Check each line of the records below and collect those holding "count".

Stored entries
# # # # # # #
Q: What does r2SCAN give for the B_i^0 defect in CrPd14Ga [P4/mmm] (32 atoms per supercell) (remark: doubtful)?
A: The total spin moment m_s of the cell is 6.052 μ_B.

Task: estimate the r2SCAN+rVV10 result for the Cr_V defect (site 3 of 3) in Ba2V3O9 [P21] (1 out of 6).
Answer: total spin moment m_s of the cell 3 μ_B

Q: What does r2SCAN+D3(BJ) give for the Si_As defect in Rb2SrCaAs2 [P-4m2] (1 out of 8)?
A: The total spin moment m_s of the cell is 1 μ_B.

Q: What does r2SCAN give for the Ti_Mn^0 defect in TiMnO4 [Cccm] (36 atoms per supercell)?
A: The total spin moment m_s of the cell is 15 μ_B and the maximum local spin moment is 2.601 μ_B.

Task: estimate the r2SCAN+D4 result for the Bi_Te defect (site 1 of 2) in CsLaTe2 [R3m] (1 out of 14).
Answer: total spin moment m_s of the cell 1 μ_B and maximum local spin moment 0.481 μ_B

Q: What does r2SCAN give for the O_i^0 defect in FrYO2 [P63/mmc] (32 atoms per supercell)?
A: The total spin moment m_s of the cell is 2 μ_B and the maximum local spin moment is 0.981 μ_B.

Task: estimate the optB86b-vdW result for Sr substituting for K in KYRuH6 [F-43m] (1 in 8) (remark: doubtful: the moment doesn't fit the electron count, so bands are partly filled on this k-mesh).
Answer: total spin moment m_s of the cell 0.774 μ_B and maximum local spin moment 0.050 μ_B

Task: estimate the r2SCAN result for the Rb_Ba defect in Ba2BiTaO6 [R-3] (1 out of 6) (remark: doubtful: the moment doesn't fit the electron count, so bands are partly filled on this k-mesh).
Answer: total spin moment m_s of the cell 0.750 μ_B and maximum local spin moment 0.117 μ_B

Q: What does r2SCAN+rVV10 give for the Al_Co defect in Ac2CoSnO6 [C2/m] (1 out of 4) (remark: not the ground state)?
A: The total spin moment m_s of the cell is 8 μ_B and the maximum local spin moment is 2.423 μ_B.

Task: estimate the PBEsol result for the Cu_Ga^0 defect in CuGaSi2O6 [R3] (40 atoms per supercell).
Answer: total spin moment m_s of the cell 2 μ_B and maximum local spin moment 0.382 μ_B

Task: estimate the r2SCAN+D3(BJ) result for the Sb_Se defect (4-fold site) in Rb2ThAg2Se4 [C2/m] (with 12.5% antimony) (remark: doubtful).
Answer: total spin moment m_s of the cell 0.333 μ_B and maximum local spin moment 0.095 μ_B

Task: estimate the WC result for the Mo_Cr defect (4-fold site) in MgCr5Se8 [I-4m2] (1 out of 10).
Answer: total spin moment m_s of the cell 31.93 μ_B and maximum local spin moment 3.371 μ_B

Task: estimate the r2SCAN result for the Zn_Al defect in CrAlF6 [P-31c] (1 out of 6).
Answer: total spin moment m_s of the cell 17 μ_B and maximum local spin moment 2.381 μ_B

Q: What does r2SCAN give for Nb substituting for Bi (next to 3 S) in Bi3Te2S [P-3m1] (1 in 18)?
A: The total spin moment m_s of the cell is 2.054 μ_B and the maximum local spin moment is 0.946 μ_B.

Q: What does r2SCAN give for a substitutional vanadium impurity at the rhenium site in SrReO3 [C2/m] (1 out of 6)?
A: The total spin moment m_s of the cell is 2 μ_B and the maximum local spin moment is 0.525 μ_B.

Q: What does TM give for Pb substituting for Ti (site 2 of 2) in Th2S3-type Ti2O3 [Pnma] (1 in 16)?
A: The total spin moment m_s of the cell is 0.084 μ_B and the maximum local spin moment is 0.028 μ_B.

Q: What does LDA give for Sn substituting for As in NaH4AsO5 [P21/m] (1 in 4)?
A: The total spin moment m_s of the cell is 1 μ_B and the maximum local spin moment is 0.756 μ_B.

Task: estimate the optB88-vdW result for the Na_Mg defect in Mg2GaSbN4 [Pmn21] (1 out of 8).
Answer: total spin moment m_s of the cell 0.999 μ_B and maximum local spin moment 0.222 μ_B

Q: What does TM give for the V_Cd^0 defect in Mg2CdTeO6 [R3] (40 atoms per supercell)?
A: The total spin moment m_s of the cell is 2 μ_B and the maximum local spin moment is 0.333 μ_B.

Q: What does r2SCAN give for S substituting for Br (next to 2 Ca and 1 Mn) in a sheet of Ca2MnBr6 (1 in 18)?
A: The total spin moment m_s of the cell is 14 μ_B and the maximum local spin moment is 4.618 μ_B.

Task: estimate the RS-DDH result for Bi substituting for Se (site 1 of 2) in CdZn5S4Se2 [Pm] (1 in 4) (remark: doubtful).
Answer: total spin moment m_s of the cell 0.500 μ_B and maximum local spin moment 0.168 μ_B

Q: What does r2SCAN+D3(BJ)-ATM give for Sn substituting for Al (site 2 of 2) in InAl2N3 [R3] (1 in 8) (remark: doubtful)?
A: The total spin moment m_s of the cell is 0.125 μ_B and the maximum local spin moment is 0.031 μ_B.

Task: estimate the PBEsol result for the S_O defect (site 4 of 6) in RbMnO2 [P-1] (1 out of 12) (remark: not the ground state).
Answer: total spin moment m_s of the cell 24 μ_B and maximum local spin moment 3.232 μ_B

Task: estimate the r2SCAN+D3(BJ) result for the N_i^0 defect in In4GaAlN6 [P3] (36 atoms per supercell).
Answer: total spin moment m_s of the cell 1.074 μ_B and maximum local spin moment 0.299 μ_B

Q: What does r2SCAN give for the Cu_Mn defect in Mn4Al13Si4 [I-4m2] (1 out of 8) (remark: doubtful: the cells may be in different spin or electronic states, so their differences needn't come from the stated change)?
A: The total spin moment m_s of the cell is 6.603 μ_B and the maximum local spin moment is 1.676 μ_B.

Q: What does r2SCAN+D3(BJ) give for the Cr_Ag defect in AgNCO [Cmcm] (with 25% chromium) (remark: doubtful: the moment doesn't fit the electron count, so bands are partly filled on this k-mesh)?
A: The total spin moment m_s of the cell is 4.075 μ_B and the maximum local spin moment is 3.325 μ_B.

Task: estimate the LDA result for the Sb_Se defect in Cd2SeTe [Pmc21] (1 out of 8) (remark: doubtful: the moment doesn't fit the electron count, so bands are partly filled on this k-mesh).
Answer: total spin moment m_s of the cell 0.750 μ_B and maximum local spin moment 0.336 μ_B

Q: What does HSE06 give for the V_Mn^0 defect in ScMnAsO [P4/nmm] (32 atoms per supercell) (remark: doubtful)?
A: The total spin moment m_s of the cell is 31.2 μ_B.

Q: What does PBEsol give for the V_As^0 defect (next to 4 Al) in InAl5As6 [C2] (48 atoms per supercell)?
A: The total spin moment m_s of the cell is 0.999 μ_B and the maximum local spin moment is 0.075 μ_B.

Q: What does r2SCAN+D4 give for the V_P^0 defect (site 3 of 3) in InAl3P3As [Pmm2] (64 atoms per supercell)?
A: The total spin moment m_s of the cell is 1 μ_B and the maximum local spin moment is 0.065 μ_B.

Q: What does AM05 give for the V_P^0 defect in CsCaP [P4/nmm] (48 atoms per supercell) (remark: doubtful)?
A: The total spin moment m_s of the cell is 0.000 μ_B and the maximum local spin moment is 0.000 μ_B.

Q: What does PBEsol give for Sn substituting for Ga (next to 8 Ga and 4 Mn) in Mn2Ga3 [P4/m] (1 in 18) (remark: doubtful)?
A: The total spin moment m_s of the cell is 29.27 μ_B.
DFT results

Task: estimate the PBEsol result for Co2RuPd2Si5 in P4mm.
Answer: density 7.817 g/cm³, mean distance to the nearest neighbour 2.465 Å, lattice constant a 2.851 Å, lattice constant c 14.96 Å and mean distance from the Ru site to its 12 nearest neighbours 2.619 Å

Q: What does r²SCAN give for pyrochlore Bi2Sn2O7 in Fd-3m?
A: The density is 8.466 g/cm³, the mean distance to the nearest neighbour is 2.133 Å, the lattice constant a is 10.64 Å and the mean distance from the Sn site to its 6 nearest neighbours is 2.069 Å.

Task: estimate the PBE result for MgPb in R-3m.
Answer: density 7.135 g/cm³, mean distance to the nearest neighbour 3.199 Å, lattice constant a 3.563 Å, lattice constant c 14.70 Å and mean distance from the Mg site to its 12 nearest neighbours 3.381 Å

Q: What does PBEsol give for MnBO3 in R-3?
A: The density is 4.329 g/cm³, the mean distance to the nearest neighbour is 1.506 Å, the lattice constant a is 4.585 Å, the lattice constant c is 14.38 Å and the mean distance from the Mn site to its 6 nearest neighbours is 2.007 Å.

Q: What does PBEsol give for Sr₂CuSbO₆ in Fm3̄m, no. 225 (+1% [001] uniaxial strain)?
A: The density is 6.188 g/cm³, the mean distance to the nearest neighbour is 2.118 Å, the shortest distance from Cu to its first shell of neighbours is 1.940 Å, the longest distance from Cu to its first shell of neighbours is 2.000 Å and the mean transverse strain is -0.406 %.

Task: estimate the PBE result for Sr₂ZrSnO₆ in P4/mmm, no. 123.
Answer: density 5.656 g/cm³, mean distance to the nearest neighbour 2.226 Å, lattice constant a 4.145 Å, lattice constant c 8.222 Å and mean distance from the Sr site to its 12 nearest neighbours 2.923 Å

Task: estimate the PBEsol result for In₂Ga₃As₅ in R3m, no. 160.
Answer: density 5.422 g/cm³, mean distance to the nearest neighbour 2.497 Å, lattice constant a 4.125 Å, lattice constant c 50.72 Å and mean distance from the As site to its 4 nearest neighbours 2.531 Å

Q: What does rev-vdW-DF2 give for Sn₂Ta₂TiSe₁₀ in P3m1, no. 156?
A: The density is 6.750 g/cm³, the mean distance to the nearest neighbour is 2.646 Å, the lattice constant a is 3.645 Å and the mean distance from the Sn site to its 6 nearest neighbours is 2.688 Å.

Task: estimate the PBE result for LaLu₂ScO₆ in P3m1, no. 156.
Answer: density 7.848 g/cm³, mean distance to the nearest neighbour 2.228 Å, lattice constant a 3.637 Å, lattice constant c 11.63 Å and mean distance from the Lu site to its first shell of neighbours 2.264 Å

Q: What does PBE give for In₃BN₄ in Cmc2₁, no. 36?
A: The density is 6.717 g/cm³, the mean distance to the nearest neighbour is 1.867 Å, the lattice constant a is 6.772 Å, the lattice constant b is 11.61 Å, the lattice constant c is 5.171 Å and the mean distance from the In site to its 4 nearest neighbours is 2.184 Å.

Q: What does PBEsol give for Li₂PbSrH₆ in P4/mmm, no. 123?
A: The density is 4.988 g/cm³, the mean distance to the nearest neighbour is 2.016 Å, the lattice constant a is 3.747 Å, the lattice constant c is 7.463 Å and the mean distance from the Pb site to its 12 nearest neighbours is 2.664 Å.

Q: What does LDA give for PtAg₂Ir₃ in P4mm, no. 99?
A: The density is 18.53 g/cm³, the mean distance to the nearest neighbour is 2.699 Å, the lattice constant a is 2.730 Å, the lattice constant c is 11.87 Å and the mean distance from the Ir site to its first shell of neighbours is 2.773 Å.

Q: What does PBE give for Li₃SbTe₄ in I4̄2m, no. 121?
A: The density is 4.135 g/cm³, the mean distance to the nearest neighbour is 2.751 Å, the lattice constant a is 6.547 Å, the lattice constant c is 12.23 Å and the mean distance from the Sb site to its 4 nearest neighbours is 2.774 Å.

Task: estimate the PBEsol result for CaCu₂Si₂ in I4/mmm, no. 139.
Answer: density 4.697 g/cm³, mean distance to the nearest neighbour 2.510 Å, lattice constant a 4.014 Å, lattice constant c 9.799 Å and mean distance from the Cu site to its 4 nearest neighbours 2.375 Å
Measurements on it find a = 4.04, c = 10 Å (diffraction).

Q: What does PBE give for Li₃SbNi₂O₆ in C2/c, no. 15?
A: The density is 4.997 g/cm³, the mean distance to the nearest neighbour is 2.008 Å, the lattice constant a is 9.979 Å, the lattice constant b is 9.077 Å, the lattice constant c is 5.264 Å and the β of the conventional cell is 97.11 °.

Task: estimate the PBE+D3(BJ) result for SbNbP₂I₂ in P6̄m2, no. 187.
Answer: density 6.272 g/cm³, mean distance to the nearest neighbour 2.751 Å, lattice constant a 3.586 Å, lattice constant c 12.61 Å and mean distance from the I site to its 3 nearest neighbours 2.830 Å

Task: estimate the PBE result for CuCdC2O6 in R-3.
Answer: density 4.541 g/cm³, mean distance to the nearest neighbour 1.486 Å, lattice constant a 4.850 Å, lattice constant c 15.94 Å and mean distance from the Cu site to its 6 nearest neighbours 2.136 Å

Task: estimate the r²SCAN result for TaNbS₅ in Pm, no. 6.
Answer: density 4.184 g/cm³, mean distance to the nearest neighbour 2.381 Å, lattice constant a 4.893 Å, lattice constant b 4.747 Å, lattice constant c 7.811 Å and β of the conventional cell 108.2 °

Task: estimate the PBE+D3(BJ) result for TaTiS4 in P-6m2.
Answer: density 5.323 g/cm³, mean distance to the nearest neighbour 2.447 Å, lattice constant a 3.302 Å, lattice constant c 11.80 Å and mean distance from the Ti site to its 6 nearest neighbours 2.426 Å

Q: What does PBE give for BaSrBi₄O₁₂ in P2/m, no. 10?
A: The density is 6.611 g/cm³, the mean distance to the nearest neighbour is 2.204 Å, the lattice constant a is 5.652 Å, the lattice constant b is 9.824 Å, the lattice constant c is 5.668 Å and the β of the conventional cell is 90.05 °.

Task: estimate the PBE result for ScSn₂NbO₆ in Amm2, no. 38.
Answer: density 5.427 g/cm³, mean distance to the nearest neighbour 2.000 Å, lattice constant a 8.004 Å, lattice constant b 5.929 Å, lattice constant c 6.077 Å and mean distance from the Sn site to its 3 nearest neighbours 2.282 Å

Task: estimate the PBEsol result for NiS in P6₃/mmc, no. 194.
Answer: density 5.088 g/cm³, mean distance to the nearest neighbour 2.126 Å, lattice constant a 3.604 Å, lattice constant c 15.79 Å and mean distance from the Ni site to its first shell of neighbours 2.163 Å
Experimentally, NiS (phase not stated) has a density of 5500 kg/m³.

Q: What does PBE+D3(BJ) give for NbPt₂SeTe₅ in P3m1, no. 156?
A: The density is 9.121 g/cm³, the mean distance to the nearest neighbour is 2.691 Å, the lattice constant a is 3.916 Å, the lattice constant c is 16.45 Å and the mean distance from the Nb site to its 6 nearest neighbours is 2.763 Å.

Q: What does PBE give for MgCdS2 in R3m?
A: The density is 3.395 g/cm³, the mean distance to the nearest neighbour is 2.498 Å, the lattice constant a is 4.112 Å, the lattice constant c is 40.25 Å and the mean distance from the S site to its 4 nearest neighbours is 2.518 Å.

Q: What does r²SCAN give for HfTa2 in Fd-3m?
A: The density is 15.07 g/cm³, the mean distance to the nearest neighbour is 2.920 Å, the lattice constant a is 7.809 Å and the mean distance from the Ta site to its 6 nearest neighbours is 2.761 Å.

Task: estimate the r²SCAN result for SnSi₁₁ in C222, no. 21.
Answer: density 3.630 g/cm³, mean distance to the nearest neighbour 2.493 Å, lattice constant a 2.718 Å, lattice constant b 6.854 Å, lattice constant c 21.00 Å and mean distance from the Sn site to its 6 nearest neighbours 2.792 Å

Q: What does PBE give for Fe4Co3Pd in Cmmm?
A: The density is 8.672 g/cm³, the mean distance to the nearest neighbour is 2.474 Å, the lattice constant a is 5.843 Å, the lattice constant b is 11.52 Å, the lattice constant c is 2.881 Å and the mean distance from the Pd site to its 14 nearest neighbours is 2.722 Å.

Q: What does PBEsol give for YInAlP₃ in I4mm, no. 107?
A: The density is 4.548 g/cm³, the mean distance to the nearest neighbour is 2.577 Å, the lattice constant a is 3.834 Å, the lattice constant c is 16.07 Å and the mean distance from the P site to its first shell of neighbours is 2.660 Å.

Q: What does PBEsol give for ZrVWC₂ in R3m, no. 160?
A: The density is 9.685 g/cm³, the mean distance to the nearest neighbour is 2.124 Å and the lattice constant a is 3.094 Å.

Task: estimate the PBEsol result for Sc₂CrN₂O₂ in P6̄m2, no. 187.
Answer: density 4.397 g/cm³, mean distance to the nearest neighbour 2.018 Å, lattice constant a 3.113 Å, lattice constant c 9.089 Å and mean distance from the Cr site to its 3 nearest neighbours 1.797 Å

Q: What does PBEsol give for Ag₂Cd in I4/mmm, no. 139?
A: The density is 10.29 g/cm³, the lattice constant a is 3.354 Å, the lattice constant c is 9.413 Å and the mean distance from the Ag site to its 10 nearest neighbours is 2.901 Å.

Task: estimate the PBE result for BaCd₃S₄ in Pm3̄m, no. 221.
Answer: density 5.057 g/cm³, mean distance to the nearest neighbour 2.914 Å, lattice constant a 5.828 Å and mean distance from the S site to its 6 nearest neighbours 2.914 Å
# # # # # # #
_Answer for the task_
Task: estimate the optB86b-vdW result for Sr substituting for K in KYRuH6 [F-43m] (1 in 8) (remark: doubtful: the moment doesn't fit the electron count, so bands are partly filled on this k-mesh).
Task: estimate the r2SCAN result for the Rb_Ba defect in Ba2BiTaO6 [R-3] (1 out of 6) (remark: doubtful: the moment doesn't fit the electron count, so bands are partly filled on this k-mesh).
Q: What does r2SCAN+D3(BJ) give for the Cr_Ag defect in AgNCO [Cmcm] (with 25% chromium) (remark: doubtful: the moment doesn't fit the electron count, so bands are partly filled on this k-mesh)?
Task: estimate the LDA result for the Sb_Se defect in Cd2SeTe [Pmc21] (1 out of 8) (remark: doubtful: the moment doesn't fit the electron count, so bands are partly filled on this k-mesh).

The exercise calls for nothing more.